No one has been charged in the raid on the huge pot farm late on Tuesday. The suspected workers are still being questioned.
Two of the men said they were from Sinaloa state, headquarters of the Sinaloa cartel led by Joaquin 'El Chapo' Guzman, Mexico's most-wanted fugitive. The farm was in remote territory of the Baja peninsula, 280 miles south of Tijuana, that is believed to be controlled by Guzman's cartel.
'There are indications that these are zones of the Sinaloa cartel,' said infantry Maj. Bernardo Rafael Sanchez, spokesman for the army's second region, which covers the border states of Baja California and Sonora.
Some areas of the more than half-mile-square marijuana farm resembled a nursery, with small plants.
Other parts were like mature corn fields with neat rows of forest green plants rising more than 2.5 metres tall to a protective mesh shielding the expanse of plants. From the air, it looks like a giant square of asphalt.

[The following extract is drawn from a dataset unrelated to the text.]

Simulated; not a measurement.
{"property": "adsorption energy", "adsorbate": "BF3", "adsorbate_name": "boron trifluoride", "adsorbate_formula": "BF3", "surface": "bare Ru(0001)", "series": ["Adsorption of compounds of B on bare Ru(0001), changing the ligands", "Adsorption of the compounds MF3 on bare Ru(0001), changing the central atom M", "Adsorption of BF3 on the close-packed faces of bare metals, changing the metal", "Adsorption of BF3 on the metals, nitrides and oxides that meet in selective deposition, changing the surface", "Adsorption of BF3 on Ru(0001), changing how the surface is ended"], "definition": "The energy of the slab with one adsorbate, less those of the relaxed clean slab and the free adsorbate, so that a negative one means binding. It has no zero-point, thermal or spin–orbit term.", "method": "Plane-wave PAW DFT, with a dipole correction and Gaussian smearing of 0.2 eV, extrapolated to none. r²SCAN+rVV10 relaxed the slabs at a cutoff of 570 eV with a shifted 2×2 mesh, and their energies are single points with a shifted 3×3 mesh. rev-vdW-DF2 and vdW-DF2 each relaxed the lowest structure and its references again, with no search of its own (so a looser form may be lower in it) and with the slab scaled to its own lattice, at 510 eV (570 for vdW-DF2). The free adsorbate is in a box, at Γ with 0.01 eV of smearing. The DFT code's cutoffs are the middle of a smooth edge, and its single points have its search for lower electronic states. The slab's runs have no spin.", "slab": "The slab was cut from the bulk crystal, with 4 atomic layers. The lowest 2 are held at the bulk's places. Its cell has 64 Ru, and one adsorbate on one side, which is 0.99 per nm².", "search": "The learned potential PET-MAD with D3 and another learned potential proposed poses from 208 starts and 48 further moves. DFT took a few steps in 10 trials, and went on to relax 4. The search was for the whole molecule, and didn't look for its reactions, whose products may lie much lower. Starts were put in contact, so a barrier may lie between the gas and a structure here.", "known_errors": "Against 16 measured energies of NH₃ and small organic molecules on Cu, Ag, Au and Pt, r²SCAN+rVV10 failed our check. It missed them by 0.22 eV on average (31% of their mean), always binding too strongly, and changes between like cases by 0.22 eV (42%). The other methods' errors in the energies were 11% in rev-vdW-DF2, 34% in vdW-DF2 and 55% in RPBE (4 cases). None of those adsorbates had B or F. Against the RPA on its own structures, on Cu, Ru, Mo and TiN, r²SCAN+rVV10 bound molecules more strongly by 0.42 eV on average (44%, in 38 cases), and atoms and radicals by 0.45 eV (12%, in 17). rev-vdW-DF2 did so by 21% and 13%. In 70 random cases, two searches that were at least as thorough as this one differed by over 0.05 eV in five (by up to 1.2 eV, or about 50%), and in a sixth only one of them found a minimum with the molecule whole. So a lower structure is missed in a few per cent or more. In 25 cases, 1.3 to 2 times the area moved the energy by 0.02 eV on average (1%), and 0.19 at most. On ten metallic faces two more held layers moved CO's and O's energies by 0.06 eV on average (2%), and by 0.13 at most.", "adsorption_energy_eV": {"r²SCAN+rVV10": -0.36, "rev-vdW-DF2": -0.08, "vdW-DF2": -0.2}, "agreement": "The 3 functionals agree on the sign. They span 0.28 eV, or 78% of r²SCAN+rVV10's value.", "in_r²SCAN+rVV10": {"geometry": {"about": "A bond here is a distance within 0.4 Å of the sum of two covalent radii, or 0.3 Å with H.", "binding": "Its B is bonded to 3 Ru of the surface; 3 of its F are each bonded to 1 Ru of the surface.", "bonds_to_the_surface": {"adsorbate B (which had bonds to 3 F) to surface Ru": {"ang": [2.58, 2.58, 2.58], "bond_index_ICOBI": [0.2, 0.2, 0.2]}, "adsorbate F (which had bonds to 1 B) to surface Ru": {"ang": [2.39, 2.39, 2.39], "bond_index_ICOBI": [0.09, 0.08, 0.08]}}, "height_of_its_lowest_B_over_the_outermost_Ru_ang": 2.05, "its_most_changed_bonds_free_and_adsorbed_ang": {"B–F": [[1.311, 1.375], [1.311, 1.374], [1.311, 1.374]]}, "angles_free_and_adsorbed_deg": {"at its bonded B": [[120.0, 120.0, 120.0], [113.6, 113.6, 113.7]]}, "largest_move_in_the_slab_but_for_H_ang": {"Ru": 0.05}, "shortest_distance_to_its_periodic_images_ang": 8.49}, "parts_of_the_energy_eV": {"straining_the_slab": 0.06, "straining_the_adsorbate": 1.12, "joining_the_two_in_those_shapes": -1.54}, "rVV10's_term_within_the_whole_eV": -0.3, "bader_charges_e": {"net_on_the_adsorbate's_atoms": -0.44, "at_its_closest_bonds_before_and_after": {"adsorbate B (which had bonds to 3 F)": [2.51, 2.11], "adsorbate F (which had bonds to 1 B)": [-0.84, -0.85], "surface Ru": [-0.06, 0.04]}}, "dipole_of_the_free_adsorbate_debye": 0.0, "work_function_clean_and_covered_eV": [5.15, 5.21], "d_band_centre_of_the_clean_site_from_the_fermi_level_eV": {"Ru": -1.59}, "vibrations": {"about": "Harmonic and unscaled. The slab is fixed but for atoms bonded to the adsorbate (unless 6.5 or more times as heavy as their partner), so some modes are partly the slab's. The zero-point change is with all of it fixed. The adsorbed list has only modes with over 12% of their kinetic energy on the adsorbate. Modes against the surface are rough, and those under 100 cm⁻¹ aren't listed.", "free_per_cm": [1465, 1461, 886, 684, 477, 476], "adsorbed_per_cm": [1136, 1134, 756, 548, 413, 413, 196, 192, 191, 124, 121, 120], "change_of_zero_point_energy_on_adsorption_eV": -0.02}, "other_relaxed_structures": [{"binding": "No atom of it is within bonding distance of the surface, and it has no ordinary hydrogen bond.", "energy_from_the_same_zero_eV": -0.34}], "structure": {"about": "In Å, from the slab's nearest atom, with z along the outward normal.", "cell_ang": [[10.788, 0.0, 0.0], [-5.394, 9.343, 0.0], [0.0, 0.0, 23.0]], "adsorbate": ["B -1.39 0.80 2.02", "F -0.24 0.13 2.37", "F -2.54 0.14 2.38", "F -1.38 2.13 2.38"], "nearest_atoms_of_the_slab": ["Ru 0.00 0.00 0.00", "Ru -1.38 2.40 0.00", "Ru -2.77 0.00 0.00", "Ru -4.11 2.37 -0.04", "Ru -1.38 -2.35 -0.04", "Ru 1.34 2.37 -0.04", "Ru 1.32 -2.32 -0.04", "Ru -5.43 0.02 -0.04", "Ru 2.67 0.02 -0.04", "Ru -0.03 4.70 -0.04", "Ru -2.73 4.70 -0.04", "Ru -4.08 -2.32 -0.04"]}}, "as_the_other_functionals_relaxed_it": {"rev-vdW-DF2": {"lattice_longer_by_percent": 0.5, "binding": "Its B is bonded to 3 Ru of the surface, in a hollow with an atom of the next layer beneath it.", "bond_from_its_B_to_Ru_ang": 2.67}, "vdW-DF2": {"lattice_longer_by_percent": 3.6, "binding": "No atom of it is within bonding distance of the surface, and it has no ordinary hydrogen bond.", "distance_from_its_F_to_Ru_ang": 3.55}}, "orbital_levels_from_the_vacuum_eV": {"about": "An empty level within 1.2 eV of the vacuum is left out.", "r²SCAN+rVV10": {"free_adsorbate": {"highest_filled": -10.54}}}, "runs_below": "They are those on the slab with its adsorbate, and any that ran out of memory. The references' had like inputs, and are left out with their warnings. The first steps were stopped after six on purpose, which the DFT code can call a failure.", "run_times": ["relaxations with a learned potential, and not DFT (68 atoms): 18 s on one shared H100.", "search for poses with the learned potential PET-MAD-S 1.6.0 and D3 (68 atoms): 1,108 s on 16 vCPUs (AMD EPYC).", "r²SCAN+rVV10 first steps from several poses in the DFT code, 3 runs (68 atoms): 246 to 736 s each on 8 vCPUs (AMD EPYC).", "r²SCAN+rVV10 relaxation (68 atoms): 158 s on 8 vCPUs (AMD EPYC).", "r²SCAN+rVV10 forces at displaced structures, for vibrations, in the DFT code (68 atoms): 3,370 s on 8 vCPUs (AMD EPYC).", "r²SCAN+rVV10 single point, 3 runs (68 atoms): 421 to 858 s each on 8 vCPUs (AMD EPYC).", "rev-vdW-DF2 relaxation (68 atoms): 94 s on 8 vCPUs (AMD EPYC).", "rev-vdW-DF2 single point (68 atoms): 65 s on 8 vCPUs (AMD EPYC).", "vdW-DF2 relaxation (68 atoms): 419 s on 8 vCPUs (AMD EPYC).", "vdW-DF2 single point (68 atoms): 86 s on 8 vCPUs (AMD EPYC)."]}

The average height of the plants was about 1.5 yards (metres).
Authorities believe as many as 120 men worked the farm, living in four rudimentary, plywood buildings, including a large bunkhouse with long sleeping platforms for up to 60 people, a living room and the kitchen.
Beans, cheese and salsa sat on the dinner table nearly three days after the raid, along with CDs of Norteno music. Women's lingerie and platform heels were found in one of the smaller bedrooms.